_What you have to do:_ Repeat exactly the opening lines of the records, ending with the line that contains "function = 220 nm".
===== Data listing =====
First-principles data

PBEsol (partly with r2SCAN force constants) + T-matrix and Boltzmann transport run on indium gallium zinc oxide [R3m], Si_In, ordered cell, defect charge +1, defect density 1e20 cm⁻³, relaxation time approximation at 300 K, scattering by free carriers not included (remark: the same calculation in r2SCAN missed its lab check on dopants that give free carriers; the defect's scattering is probably a little low; the real, disordered material conducts heat much less well) finished: frequency up to which the spectral thermal conductivity integrates to 50% of κ_lat = 1.5 THz, MFP at the 50% point of the phonon thermal conductivity accumulation function = 220 nm
PBEsol (partly with r2SCAN force constants) + T-matrix and Boltzmann transport run on bixbyite indium oxide, substitutional erbium on the indium site, In site symmetry C2, defect charge 0, N_def = 1e20 cm^-3, temperature 300 K, relaxation-time approx. (remark: the same calculation in r2SCAN missed its lab check) finished: frequency up to which the spectral thermal conductivity integrates to 50% of κ_lat = 1.5 THz, MFP at the 50% point of the phonon thermal conductivity accumulation function = 120 nm
PBEsol (partly with r2SCAN force constants) + T-matrix and Boltzmann transport run on monoclinic hafnium oxide, Zr_Hf, charge state 0, defect concentration 1×10²⁰ cm⁻³, T = 300 K, within the RTA (remark: the same calculation in r2SCAN missed its lab check; the host's anharmonic force constants fit less well than usual) finished: frequency up to which the spectral thermal conductivity integrates to 50% of κ_lat = 2.3 THz, MFP at the 50% point of the phonon thermal conductivity accumulation function = 43 nm
PBEsol (partly with r2SCAN force constants) + T-matrix and Boltzmann transport run on diamond cubic Si [Fd-3m], Er on Si's site, charge -1, Er relaxed off the site, no free-carrier scattering, 1e20 defects/cm³, 300 K, relaxation-time approximation (remark: the same calculation in r2SCAN missed its lab check on dopants that give free carriers; from a small supercell, whose images affect the defect strongly; rough, as it relaxed to another structure than r2SCAN's; that move may be an artifact of one k-point; rough, as its distortion may be an artifact of one k-point) finished: frequency up to which the spectral thermal conductivity integrates to 50% of κ_lat = 2.3 THz, MFP at the 50% point of the phonon thermal conductivity accumulation function = 44 nm
HSE06 (partly with r2SCAN force constants) + Boltzmann transport (3- and 4-phonon and isotope scattering) run on hexagonal gallium nitride, relaxation time approximation (RTA), T = 300 K finished: frequency up to which the spectral thermal conductivity integrates to 10% of κ_lat = 1.0 THz, frequency up to which the spectral thermal conductivity integrates to 50% of κ_lat = 3.3 THz, frequency up to which the spectral thermal conductivity integrates to 90% of κ_lat = 6.6 THz
HSE06 (partly with r2SCAN force constants) + T-matrix and Boltzmann transport run on magnesium oxide [Fm-3m], Al_i, charge state +3, free-carrier scattering neglected, defect concentration 1 × 10²⁰ cm⁻³, T = 300 K, RTA (remark: the same calculation in r2SCAN missed its lab check on dopants that give free carriers; the defect's scattering is probably a little low) finished: frequency up to which the spectral thermal conductivity integrates to 50% of κ_lat = 5.7 THz, MFP at the 50% point of the phonon thermal conductivity accumulation function = 23 nm
PBEsol (partly with r2SCAN force constants) + T-matrix and Boltzmann transport run on 4H-silicon carbide [P6_3mc], Pb_C, 4H polytype, hexagonal C site, neutral charge state, defect concentration 1 × 10²⁰ cm⁻³, T = 300 K, within the RTA (remark: the same calculation in r2SCAN missed its lab check; from a small supercell, whose images affect the defect strongly) finished: frequency up to which the spectral thermal conductivity integrates to 50% of κ_lat = 5.6 THz, MFP at the 50% point of the phonon thermal conductivity accumulation function = 110 nm
r2SCAN + T-matrix and Boltzmann transport run on wurtzite AlN [P63mc], Mn on Al's site, neutral, 4 unpaired electrons, 1e20 defects/cm³, 300 K, relaxation-time approximation (remark: this method missed its lab check; leaves out scattering by the defect's spin or reorientation) finished: frequency up to which the spectral thermal conductivity integrates to 50% of κ_lat = 3.3 THz, MFP at the 50% point of the phonon thermal conductivity accumulation function = 320 nm
r2SCAN + T-matrix and Boltzmann transport run on wurtzite beryllium oxide, C_Be, 1E20 defects/cm3 of charge -4, C shifted off its lattice site (interstitial-like, adjacent vacancy), no phonon scattering by carriers, single-mode RTA, 300 K (remark: this method missed its lab check on dopants that give free carriers; the defect's scattering is probably a little low) finished: frequency up to which the spectral thermal conductivity integrates to 50% of κ_lat = 7.0 THz, MFP at the 50% point of the phonon thermal conductivity accumulation function = 29 nm
HSE06 (partly with r2SCAN force constants) + T-matrix and Boltzmann transport run on diamond (carbon), H_i, charge state -1, free-carrier scattering neglected, defect concentration 1 × 10²⁰ cm⁻³, T = 300 K, RTA (remark: the same calculation in r2SCAN missed its lab check on dopants that give free carriers; from a small supercell, whose images affect the defect strongly) finished: frequency up to which the spectral thermal conductivity integrates to 50% of κ_lat = 7.4 THz, MFP at the 50% point of the phonon thermal conductivity accumulation function = 1100 nm
PBEsol (partly with r2SCAN force constants) + T-matrix and Boltzmann transport run on zinc-blende boron arsenide, S_As, charge state +1, free-carrier scattering neglected, defect concentration 1 × 10²⁰ cm⁻³, T = 300 K, RTA (remark: the same calculation in r2SCAN missed its lab check on dopants that give free carriers) finished: frequency up to which the spectral thermal conductivity integrates to 50% of κ_lat = 3.7 THz, MFP at the 50% point of the phonon thermal conductivity accumulation function = 380 nm
r2SCAN + T-matrix and Boltzmann transport run on α-Al2O3 [R-3c], vacancy on Al's site, charge -3, no free-carrier scattering, 1e20 defects/cm³, 300 K, relaxation-time approximation (remark: this method missed its lab check on dopants that give free carriers; the defect's scattering is probably a little low; the change in the bonds probably reaches beyond the atoms calculated; a lower structure may have been missed; this charge state may not be the stable one) finished: frequency up to which the spectral thermal conductivity integrates to 50% of κ_lat = 3.9 THz, MFP at the 50% point of the phonon thermal conductivity accumulation function = 63 nm
PBEsol (partly with r2SCAN force constants) + T-matrix and Boltzmann transport run on cubic indium phosphide [F-43m], O_P, charge state -1, free-carrier scattering neglected, defect concentration 1 × 10²⁰ cm⁻³, T = 300 K, RTA (remark: the same calculation in r2SCAN missed its lab check on dopants that give free carriers; the defect's scattering is probably a little low; from a small supercell, whose images affect the defect strongly) finished: frequency up to which the spectral thermal conductivity integrates to 50% of κ_lat = 1.2 THz, MFP at the 50% point of the phonon thermal conductivity accumulation function = 470 nm
HSE06 (partly with r2SCAN force constants) + T-matrix and Boltzmann transport run on zincite (zinc oxide), Bi_Zn, charge state +1, free-carrier scattering neglected, defect concentration 1 × 10²⁰ cm⁻³, T = 300 K, RTA (remark: the same calculation in r2SCAN missed its lab check on dopants that give free carriers; the defect's scattering is probably a little low) finished: frequency up to which the spectral thermal conductivity integrates to 50% of κ_lat = 2.9 THz, MFP at the 50% point of the phonon thermal conductivity accumulation function = 34 nm
PBEsol (partly with r2SCAN force constants) + T-matrix and Boltzmann transport run on c-boron nitride, Ru_B, charge state +1, free-carrier scattering neglected, defect concentration 1 × 10²⁰ cm⁻³, T = 300 K, RTA (remark: the same calculation in r2SCAN missed its lab check on dopants that give free carriers; the defect's scattering is probably a little low; from a small supercell, whose images affect the defect strongly) finished: frequency up to which the spectral thermal conductivity integrates to 50% of κ_lat = 12 THz, MFP at the 50% point of the phonon thermal conductivity accumulation function = 110 nm
r2SCAN + T-matrix and Boltzmann transport run on zinc-blende GeSi, Ca_Ge, 1×10²⁰ cm⁻³ of off-center calcium in the -2 charge state, ordered host model, no scattering by free electrons or holes, within the RTA at 300 K (remark: this method missed its lab check on dopants that give free carriers; the real, disordered material conducts heat much less well; rough, as an atom is too loosely held to be harmonic) finished: frequency up to which the spectral thermal conductivity integrates to 50% of κ_lat = 1.1 THz, MFP at the 50% point of the phonon thermal conductivity accumulation function = 910 nm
Calculated properties

We ran r2SCAN on rhombohedral strontium arsenate (01-18) (R-3m) and found that its surface energy σ is 0.78 J/m².
When the (213) surface of Hf2Ni2AlSb (I-42d) (no spin) is calculated with r2SCAN (remark: may be polar), the surface energy σ is 2.10 J/m².
We ran r2SCAN on orthorhombic Zr2Ti3N6 (100) (Cmmm) and found that its surface energy σ is 1.03 J/m².
We ran r2SCAN on cubic ZnAl3 (100) (Pm-3m) and found that its surface energy σ is 1.01 J/m².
| Crystal | Symmetry | Theory | Remark | Energy of formation [eV/atom] |
|---|---|---|---|---|
| Be2Zn3Te5 | R3m, #160 | HSE06 | doubtful: it includes the strain energy of another functional's geometry | -0.5 |
| Na2H2Te | C2/c, #15 | PBEsol+D3(BJ) | - | -0.6 |
| In4As3Sb | R3m | MS-B86bl | doubtful: it includes the strain energy of another functional's geometry | -0.2 |
| C26H10N4Se4 | P-1, #2 | rVV10 | - | 0.1 |
| Ru3Pd3Al5Ga | Cmm2 | LAK | doubtful: it includes the strain energy of another functional's geometry | -0.8 |
| Pt3PdNi4 | P4mm, #99 | r2SCAN | - | -0.1 |
| Ba2AsBr | R-3m, #166 | SevenNet-l3i5 (machine-learned potential) | - | -1.7 |
| FeCo4Pt | F-43m | TM | - | 0.0 |
| Ta5Cr2 | R-3m, #166 | HSE06 | doubtful: it includes the strain energy of another functional's geometry | 0.3 |
| Pd3Au2AgPb2 | Amm2 | PET-OMat-S (machine-learned potential) | - | -0.1 |
| UPd2Al3 | P6/mmm, #191 | PBEsol | not the ground state | -0.5 |
| MgHg2ZnO4 | Pmm2, #25 | HSE06+D3(BJ) | doubtful: it includes the strain energy of another functional's geometry | -1.0 |
| TaCu5 | C2/m, #12 | r2SCAN+rVV10 | - | 0.1 |
| Lu2Rh5B4 | Fmmm, #69 | HSE06 | - | -0.9 |
| 1T-Sc2CCl2 | - | r2SCAN+D3(BJ) | - | -1.9 |
| ordered LaAs0.8Sb0.2 | R-3m, #166 | HSE06 | doubtful: it includes the strain energy of another functional's geometry | -1.8 |
| Cd5MgSSe5 | P3m1, #156 | r2SCAN | - | -0.9 |
| RhCuAl4 | C2/m, #12 | MACE-MPA-0 (machine-learned potential) | - | -0.4 |
| BaSrAl2F10 | C2 | r2SCAN | - | -4.0 |
| Au2AgSn | P4/mmm, #123 | TM | - | -0.1 |
| MnBiO | R-3m, #166 | PBEsol | - | -0.7 |
| SbGaF6 | R-3 | HSE06 | - | -2.5 |
| Ta6W5Ru | Immm, #71 | HSE06 | - | -0.2 |
| GdScSn | I4/mmm | rMS-RPBEl | doubtful: it includes the strain energy of another functional's geometry | -0.7 |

DFT results

Crystal, Space group, Case, Theory, Remark, Substitution energy E_sub [eV]
trigonal Al2InGa3Sb6, P31m, "cadmium incorporated on the gallium sublattice (Cd_Ga), 1 out of 9", r2SCAN+rVV10, doubtful, 0.56
rhombohedral PtTe, R-3m, "antimony incorporated on the tellurium sublattice (Sb_Te), 1 out of 14", MACE-MPA-0 (machine-learned potential), doubtful: it includes the strain energy of another functional's geometry, 0.28
SnGe7, R3m, "Sb substituting for Ge (site 6 of 7), 1 in 28", PET-OMAD-S (machine-learned potential), -, 0.53
triclinic ordered Ga0.5Al0.5As, P1, "lead incorporated on the aluminum sublattice (Pb_Al) (site 1 of 3), 1 out of 6", PET-OMat-S (machine-learned potential), -, 1.77
trigonal SrAl2Si2, P-3m1, "tin incorporated on the aluminum sublattice (Sn_Al), 1 out of 12", PET-OMAD-S (machine-learned potential), -, 0.62
CaCuP, P63/mmc, "Mg substituting for Cu, 1 in 8", DFT-r2SCAN, -, 1.14
monoclinic ordered Hf0.5Zr0.25Ti0.25N, P2/m, "niobium incorporated on the titanium sublattice (Nb_Ti), 1 out of 4", PET-OMAD-S (machine-learned potential), -, 1.26
rhombohedral Al6O, R-3m, "nitrogen incorporated on the oxygen sublattice (N_O), 1 out of 4", DFT-PBEsol, -, 3.29
tetragonal LaSbTe, P4/nmm, "lead incorporated on the antimony sublattice (Pb_Sb), 1 out of 8", DFT-PBE, -, 0.71
α-Si3N4, P31c, "cerium incorporated on the silicon sublattice (Ce_Si) (site 2 of 2), 1 out of 12", r2SCAN+rVV10, doubtful: it includes the strain energy of another functional's geometry, 2.68
Hg5S4Te, I-4m2, "P substituting for Te, 1 in 5", DFT (LDA), doubtful: it includes the strain energy of another functional's geometry, 0.73
trigonal ordered Ge0.75Si0.25, P3m1, "gallium incorporated on the germanium sublattice (Ga_Ge) (site 2 of 6), 1 out of 24", rVV10, doubtful: it includes the strain energy of another functional's geometry, 0.08
monteponite (CdO), -, "chlorine incorporated on the oxygen sublattice (Cl_O), 1 out of 16", SCAN, doubtful: it includes the strain energy of another functional's geometry, 1.87
Cu3Au-type Cu3Pt, -, "rhodium incorporated on the copper sublattice (Rh_Cu), 1 out of 24", DFT-PBE, -, 0.67
cubic CoNi3Al4, Im-3m, "tin incorporated on the aluminum sublattice (Sn_Al), 1 out of 16", DFT-PBEsol, -, 1.53
rhombohedral AgAu, R-3m, "copper incorporated on the silver sublattice (Cu_Ag), 1 out of 16", PET-OMat-S (machine-learned potential), -, 0.26
tetragonal LuCu5, I-4m2, "yttrium incorporated on the lutetium sublattice (Y_Lu), (001)-oriented, in-plane biaxial strain of -2%, 1 of 4 sites doped", DFT-PBE, doubtful: it includes the strain energy of another functional's geometry, 0.03
wilkmanite (Ni3Se4), C2/m, "Br substituting for Se (4-fold site), 1 in 16", DFT-PBEsol, -, 0.30
trigonal ordered W0.5Mo0.5S0.5Se1.5, P3m1, "niobium incorporated on the molybdenum sublattice (Nb_Mo), 1 out of 4", PET-OMat-S+D3(BJ) (machine-learned potential), -, -0.65
trigonal Cd3Hg3Se2Te4, P3m1, "gallium incorporated on the cadmium sublattice (Ga_Cd) (next to 3 Se and 1 Te), 1 out of 9", SevenNet-l3i5+D3(BJ) (machine-learned potential), -, 0.32
cubic PtZn2, Fm-3m, "gold incorporated on the platinum sublattice (Au_Pt), 1 out of 8", DFT-r2SCAN, doubtful: it includes the strain energy of another functional's geometry, 0.73
SnGeSiN4, P21/m, "Ce substituting for Sn, 1 in 4", DFT-PBEsol, doubtful: it includes the strain energy of another functional's geometry, -2.37
hexagonal TaHfSe4, P-6m2, "arsenic incorporated on the selenium sublattice (As_Se) (next to 3 Hf), 1 out of 16", DFT-PBE, doubtful: it includes the strain energy of another functional's geometry, 2.14
tetragonal ZrMo2, I4_1/amd, "niobium incorporated on the zirconium sublattice (Nb_Zr), (001)-oriented, in-plane biaxial strain of -0.8%, 1 of 8 sites doped", PET-MAD-S 1.6 (machine-learned potential), -, 0.49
DFT results

With vdW-DF2, we obtain for Li2SiSe2S in Cmc21 a hole mass (harmonic mean over directions) of 1.042 m_e. Calculations on NaMg2AlSe4 in I-42m with r2SCAN yield an energy of formation of -1.33 eV/atom. With r2SCAN, we obtain for hcp copper (+1.5% isotropic strain within the (0001) plane) a lowest optical phonon at the zone centre (negative if imaginary) of 122.6 cm⁻¹. Calculations on La2BiO2 in I4/mmm with vdW-DF3-opt1 yield a theoretical band gap of 0.00 eV. Calculations on HfNi4Au in F-43m with PBEsol yield a density of states within about 0.2 eV of the Fermi level of 0.638 states/eV per atom, a shear modulus (Hill average) of 100.7 GPa, a Young's modulus (Hill average) of 261.5 GPa, an elastic constant C11 of 334.2 GPa, an elastic constant C12 of 156.8 GPa and an elastic constant C44 of 109.7 GPa. Calculations on Zr4PtIn2Ga in P4/mmm with HSE06 yield a density of states within about 0.4 eV of the Fermi level of 0.551 states/eV per atom. Calculations on C3H6CrN2O6 in P21/m with DD-RSH-CAM yield a theoretical smallest direct gap of 4.961 eV. With MVS, we obtain for ZrSnPtS6 in P3m1 (+1% isotropic strain within the (0001) plane) a hole mass (harmonic mean over directions) of 1.986 m_e.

Simulation summary

Q: What does DFT (r2SCAN) give for wurtzite indium phosphide ([0001]–[1-100] shear strain: +2.25%)?
A: The mean electron effective mass is 0.08 m_e.
In experiments on InP (P63mc), the electron mass is 0.078 m_e (nanostructure, along c, magneto-photoluminescence up to 29 T).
=====
_Task answer:_
First-principles data

PBEsol (partly with r2SCAN force constants) + T-matrix and Boltzmann transport run on indium gallium zinc oxide [R3m], Si_In, ordered cell, defect charge +1, defect density 1e20 cm⁻³, relaxation time approximation at 300 K, scattering by free carriers not included (remark: the same calculation in r2SCAN missed its lab check on dopants that give free carriers; the defect's scattering is probably a little low; the real, disordered material conducts heat much less well) finished: frequency up to which the spectral thermal conductivity integrates to 50% of κ_lat = 1.5 THz, MFP at the 50% point of the phonon thermal conductivity accumulation function = 220 nm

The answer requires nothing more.